Thursday, June 16, 2005

MEMORIES OF MY DAD

I had a friend on whom I could depend, who would stand by me to the end, who cared for me and shared with me the good, the bad, when I was sad or glad, when I was reflective or introspective he'd listen to me comfort me.

Sometimes in the middle of the night I'd awaken in fright from an unexplained nightmare. He'd be there, turn on the light and scare away the monsters dancing in the midnight air. "You see," he'd say, "there's no one there. Go back to sleep but first kiss me good night and hug your Teddy Bear."

I remember now that dad is dead everything he did and said.

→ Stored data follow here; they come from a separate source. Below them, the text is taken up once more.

Surrogate-model predictions for materials that may not exist (not calculations):

When Bi$_7$V$_3$W$_4$O$_{30}$ (P$\bar{1}$) is calculated with ML-DFT-r2SCAN, the energy distance from the lowest conduction band to the next is 0.05 eV.
When Cs6CeMgSe4S4 (P21/c) is calculated with ML-r2SCAN+rVV10, the energy distance from the lowest conduction band to the next is 0.00 eV.
When RbK4AgP2 (P63/mmc) is calculated with ML-r2SCAN+rVV10, the energy distance from the lowest conduction band to the next is 0.97 eV.
We ran ML-DFT-r2SCAN on AcInSeO$_6$ (P$\bar{3}$1c) and found that its energy distance from the lowest conduction band to the next is 0.66 eV.
We ran ML-DFT-r2SCAN on AsNbO$_5$ (P2$_1$2$_1$2$_1$) and found that its energy distance from the lowest conduction band to the next is 0.03 eV.
We ran ML-DFT-r2SCAN on Mg2STe (I-42d) and found that its energy distance from the lowest conduction band to the next is 0.70 eV.
We ran ML-r2SCAN+rVV10 on CaIF (P4/nmm) and found that its energy distance from the lowest conduction band to the next is 0.05 eV.
We ran ML-r2SCAN+rVV10 on C3H7ClN6 (C2/m) and found that its energy distance from the lowest conduction band to the next is 0.06 eV.
We ran ML-DFT-r2SCAN on HgO2 (C2/m) and found that its energy distance from the lowest conduction band to the next is 2.27 eV.
When Li6PbZnGa4F24 (P312) is calculated with ML-r2SCAN+rVV10, the energy distance from the lowest conduction band to the next is 3.74 eV.
We ran ML-r2SCAN+rVV10 on RbLaMg$_3$Zn$_{10}$S$_{15}$ (C2) and found that its energy distance from the lowest conduction band to the next is 0.31 eV.
When SrHg$_3$B$_6$O$_{13}$ (I$\bar{4}$3m) is calculated with ML-DFT-r2SCAN, the energy distance from the lowest conduction band to the next is 1.46 eV.
We ran ML-DFT-r2SCAN on BaSrZnO3 (Cmcm) and found that its energy distance from the lowest conduction band to the next is 1.33 eV.
When K$_2$In$_2$AsP$_7$ (I$\bar{4}$3m) is calculated with ML-DFT-r2SCAN, the energy distance from the lowest conduction band to the next is 0.22 eV.
We ran ML-r2SCAN+rVV10 on Ba$_9$H$_{19}$B$_{10}$N (P$\bar{1}$) and found that its energy distance from the lowest conduction band to the next is 0.06 eV.
When Na$_2$Mo$_2$O$_7$ (C2/m) is calculated with ML-DFT-r2SCAN, the energy distance from the lowest conduction band to the next is 0.09 eV.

Estimates, from a fitted model

Columns: ML-estimated band-gap energy [electron volts]; ML-estimated volume per atom V₀ [Å³]; ML-estimated modulus of elasticity [GPa]; ML-estimated thermal conductivity λ [W m⁻¹ K⁻¹]; ML-estimated formation enthalpy [eV/atom]
SnBi0.4As0.6IO2 | 2.1 22.5 48 0.9 -1.17
Cs2NaInBr6 | 3.5 34.5 24 0.57 -1.70
Zr0.34Ti0.66SnS3 | 1.0 22.1 49 1.0 -1.14
Mo0.67W0.33O0.62Se1.38 | 1.4 18.08 90 13 -1.02
Cl2Ge | 4.1 26.0 23 1.6 -0.91
ruthenium cobalt oxide (Ru0.9Co0.1O2) | 0.53 10.34 250 15 -1.11
praseodymium yttrium iron oxide (Pr3Y3Fe4O15) | 2.1 12.37 190 3.5 -3.00
K3Al0.25Sm0.75As2S8 | 2.3 27.6 23 0.8 -1.01
Ba4Mn3O10 | 1.9 14.15 140 1.7 -2.61
AsFe18Pr3S16 | 0.33 15.60 120 1.8 -0.75
InGeTeAs | 0.42 27.0 48 2.4 -0.22
SrScTl0.1Cu0.9S3 | 2.1 20.4 90 1.6 -1.85
lanthanum nickel bismuth oxide (La1.4NiBi0.6O6) | 1.4 13.15 140 2.2 -2.10
Cs2PtCl5.4I0.6 | 1.9 30.7 17 0.52 -1.41
Ge0.19TePb0.81 | 0.29 32.1 57 1.2 -0.32
cesium rubidium platinum iodide (Cs0.76Rb1.24PtI6) | 1.3 40.3 15 0.52 -0.88
Pr2Ru1.96Ta0.04O7 | 0.29 12.55 190 3.2 -2.44
ZrP0.95N0.05Cl | 1.4 22.7 58 4.1 -1.68
PbMo0.97W0.03O4 | 3.6 15.01 62 1.6 -1.81
nickel gold oxide (NiAuO2) | 1.0 11.24 160 49 -0.76
K10Ni4O17Si4 | 3.6 15.49 64 2.3 -2.25
Br5GdO16V | 3.4 15.27 39 1.6 -0.64
scandium silver selenide (ScAg3Se3) | 0.9 21.8 50 0.39 -0.74
Ge0.8Sn0.2ZnAg2S4 | 2.4 21.7 55 0.68 -0.48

Estimates, from a fitted model

Columns: ML-estimated formation enthalpy [eV per atom]; ML-estimated thermal conductivity κ [W/(m K)]
SrCe0.9Y0.1O2.975 = -3.53 3.13
FeBrO = -1.25 6.9
EuBr2 (europium(II) bromide) = -2.38 1.02
Na3LaP2O8 = -2.90 1.75
Rh3Ru = 0.00 118
Ge0.94Pb0.06 = 0.03 6.8
Na4O6 (P1, triclinic) = -1.07 2.90
La5Ru2 = -0.27 0.73
Sr3SnO5 = -2.83 2.23
LaCo0.5Fe0.5O2.992 = -2.73 4.03
Mg3In2 = -0.13 48.8
Hf0.15Zr0.85N0.935 = -1.93 61
Al2FeRh = -0.68 37.0
HfFe = -0.29 57
Fe3Si2O7 = -2.30 3.28
HfAl0.9Zn2.1 = -0.40 45.9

Crystal	Method	Remark	Φ_Bn [eV]
monolayer PdSe2 on Cu(111)	ML-r²SCAN+rVV10 with HSE06 band edges	this method failed a lab check	0.91
monolayer GeSe on Cd(10-10)	ML-r²SCAN+rVV10 with HSE06 band edges	this method failed a lab check	0.76
1L GeS supported on Bi(01-12)	ML-r²SCAN+rVV10 with HSE06 band edges	this method failed a lab check	1.10
monolayer PdSe2 on Pd(110)	ML-r²SCAN+rVV10 with HSE06 band edges	this method failed a lab check	1.05
1L arsenene supported on Pt(100)	ML-r²SCAN+rVV10 with HSE06 band edges	this method failed a lab check	0.92
1L ZrS2 supported on V(110)	ML-r²SCAN+rVV10 with HSE06 band edges	this method failed a lab check	0.66
1L MoSi2N4 supported on Ta2Se	ML-r²SCAN+rVV10 with HSE06 band edges	this method failed a lab check	0.29
1L WSSe (Se side down) supported on Pd(111)	ML-r²SCAN+rVV10 with HSE06 band edges	this method failed a lab check	1.27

I can feel his warm hand on my head. I can smell the tobacco that was always part of the clothes he wore. I remember the time his pipe fell from his mouth and landed on the floor and there were ashes everywhere. I heard him stamping out the sparks and, in the dark, I heard his laugh. "No damage done, my son, " he said as he swept the ashes off the floor, slowly walked from my room and closed the door.

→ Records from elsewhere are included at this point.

ML estimates for possibly hypothetical materials

At the ML-DFT-r2SCAN level, BaSr3Si2Sn14 (space group I4mm) shows a shear modulus of 15 GPa.
At the ML-DFT-r2SCAN level, K2HfReO6 (space group Fm-3m) shows a plasma energy ħω_p of 2.8 eV.
At the ML model of a learned potential level, glassy Al0.7Ta0.15Si0.15O1.725 shows a dens. of 3.8 g/cm³.
At the ML-DFT-r2SCAN level, the (111) facet of Ca2IrSn6 (space group Amm2) shows a γ_surf of 0.7 J/m2.
According to ML-PBE0, KInPt2O6 (space group R-3) has a static dielectric constant κ of 7.
According to ML-r²SCAN+rVV10, glassy Ga0.88Ge0.12O1.56 (remark: a learned potential made the glass) has a formation energy relative to the pure elements of -2.0 eV/atom.
According to ML-r²SCAN with HSE06's shift, amorphous Ti31Pb34Se35 (remark: a learned potential made the glass; this method failed a lab check) has an estimated E_Tauc of 1.6 eV.
According to ML-r²SCAN+U+rVV10, Ge3RhBr14O2 (space group Cm) has an estimated bandgap energy of 0.5 eV.
According to ML-r²SCAN+rVV10, Li4Y5NpCdTe12 (space group P2_1) has a formation energy from the elements of -1.4 eV/atom.
According to ML-DFT-r2SCAN, the (111) surface of Ag2CuZn (space group Fm-3m) has a γ_surf of 1.2 J/m2.
At the ML-DFT-r2SCAN level, rubidium hexachloroplatinate (space group Fm-3m) shows a compression modulus of 15 GPa.
At the ML-DFT-r2SCAN level, amorphous Ta50Mg44Y6 oxide (remark: a learned potential made the glass) shows a zero-frequency dielectric constant of 16.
Estimates, from a fitted model

# ML-estimated melting temperature [kelvin]; ML-estimated formation enthalpy [eV/atom]; ML-estimated bulk modulus [GPa]; ML-estimated total thermal conductivity [W/(m K)]
SiAg is 952 0.09 92 23.0
Rb$_{12}$Ge$_{4}$Se$_{13}$ is 967 -1.1 17.1 0.71
PtBr2 is 677 -0.32 18.6 3.78
Na5C4N3 is 776 -0.16 27.2 4.76
Rb$_{3}$InP$_{2}$ is 970 -0.50 20.1 1.09
Nd$_{3}$AlO$_{6}$ is 2321 -3.7 138 2.79
Ta$_{0.92}$Hf$_{0.08}$C$_{0.94}$ is 3944 -0.76 340 37.8
LiMn$_{2}$Ga$_{5}$Se$_{10}$ is 1196 -0.8 41.6 1.90
Ce$_{2}$Cu$_{3}$Ge$_{5}$ (Ibam, No. 72) is 1315 -0.54 91 7.3
Na$_{0.96}$K$_{0.04}$F (Fm$\bar{3}$m, No. 225) is 1196 -3.0 46.7 10.4
K3TbCl5.52Br0.48 is 972 -2.4 17.4 0.90
Ag2GeO3 is 1026 -1.0 79 1.15
DyS6Si6 is 1333 -0.77 52 2.05
NGa2 is 1148 -0.28 102 28.2
CaC$_{0.5}$N$_{0.21}$Ge$_{0.14}$ is 1481 -0.53 64 2.45
Sm$_{0.25}$Gd$_{0.75}$S$_{1.007}$O$_{0.015}$ (Fm$\bar{3}$m, No. 225) is 2429 -2.3 89 13.1
K$_{2}$Se$_{5}$ is 623 -0.63 16.7 0.90
AgMg$_{2}$InSe$_{4}$ is 1296 -0.9 48.4 1.38
Rb3ZnCl5 is 794 -2.1 14.4 0.80
Cs0.3Rb1.7TeBr6 is 951 -1.2 14.4 0.426
Na$_{8}$TiO$_{6}$ is 1259 -2.0 60 2.73
Ga$_{0.75}$Fe$_{0.25}$F$_{3}$ is 1018 -2.8 55 4.19
LuMg$_{1.8}$Ga$_{0.2}$ is 1043 -0.18 51 14.2
Sm$_{2}$MnS$_{4}$ is 1719 -2.0 72 1.67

ZnI2 (0001) [P-3m1]/SrZn2As2 (0001) [P-3m1] interface
functional: ML-r²SCAN+rVV10 with HSE06 band edges
band offset VBM(ZnI2) − VBM(SrZn2As2): -2.35 eV

LiAu5Si in P1, No. 1
functional: ML-r2SCAN
plasma frequency: 4.72 eV

EuNiAs2 in Cmcm, No. 63
functional: ML-r²SCAN, quasi-harmonic to first order
r2SCAN-calculated average linear thermal expansivity at room temperature: 14.2 ppm/K

Nd3S4 in I-43d
functional: ML-r²SCAN, quasi-harmonic to first order
r2SCAN-calculated average linear thermal expansivity at room temperature: 20.0 ppm/K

# ML estimates for known or invented materials (not calculations)

LaAu2Ge4Si in P4/nmm / ML-r2SCAN / interband ε2 at 5 eV 7.2
Sc2CaS3 in P-3m1 / ML-r2SCAN / interband ε2 at 5 eV 5.1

Estimates from a network trained on simulations

When Bi$_2$O$_2$F$_6$ (P1) is calculated with ML-r2SCAN meta-GGA, the effective mass of holes is 5.9 mₑ. When the (10-10) surface of CsBaAu2Sb2 (P-3m1) is calculated with ML-r2SCAN+rVV10, the electron work function is 3.07 eV. When the GaN/Cd$_{0.125}$Zn$_{0.875}$O heterojunction (substrate: GaN(10$\bar{1}$0)) is calculated with ML-HSE06 with spin–orbit coupling (remark: this method failed a lab check), the valence-band edge of GaN above that of Cd$_{0.125}$Zn$_{0.875}$O is -0.13 eV. We ran ML-r2SCAN meta-GGA on a-SiO$_2$/(Al,C)O$_x$/a-HfO$_2$ (Al:C = 75:25 in the interlayer) (remark: a learned potential made the glass; this method failed a lab check; the HfO2 is largely crystalline) and found that its V$_t$ shift is 0.085 V. We ran ML-r2SCAN meta-GGA on melt-quenched amorphous Ta0.38Si0.3Al0.17Ti0.15O2.1 (remark: a learned potential made the glass) and found that its formation energy per atom is -2.97 eV atom⁻¹. We ran ML-r2SCAN+rVV10 on BePo (beryllium polonide) (F$\bar{4}$3m) and found that its average LTC at room temperature excluding isotope scattering, from r2SCAN Boltzmann transport calculations is 60 W/m-K. We ran ML-r2SCAN+rVV10 on VGa$_4$O$_4$F(H$_2$O)$_2$ (2L) (remark: this method failed a lab check) and found that its interfacial work of separation is 0.574 J/m^2. When a (100)-oriented surface of In$_2$Co$_3$V (P4/mmm) is calculated with ML-r2SCAN meta-GGA, the meta-GGA (r2SCAN) adsorption energy for *H is -0.75 eV.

I remember so much about my dad. All the good times that we had The talks, the walks to the ice cream store, the fancy clothes he always wore, going to the ballpark, keeping score, helping him sell at his clothing store, birthdays, my bar mitzvah, the jokes he told, most were old but that's what older dads are for, the day I left to go to war---all this and so much more.

Most of all I can't forget how I cried the day dad died. I could not hide the tears I shed. I know he's dead but he's still there to comfort me, He lives on in my memory. This all happened long ago. I still miss him so. He was the best friend I ever had. He was my dad.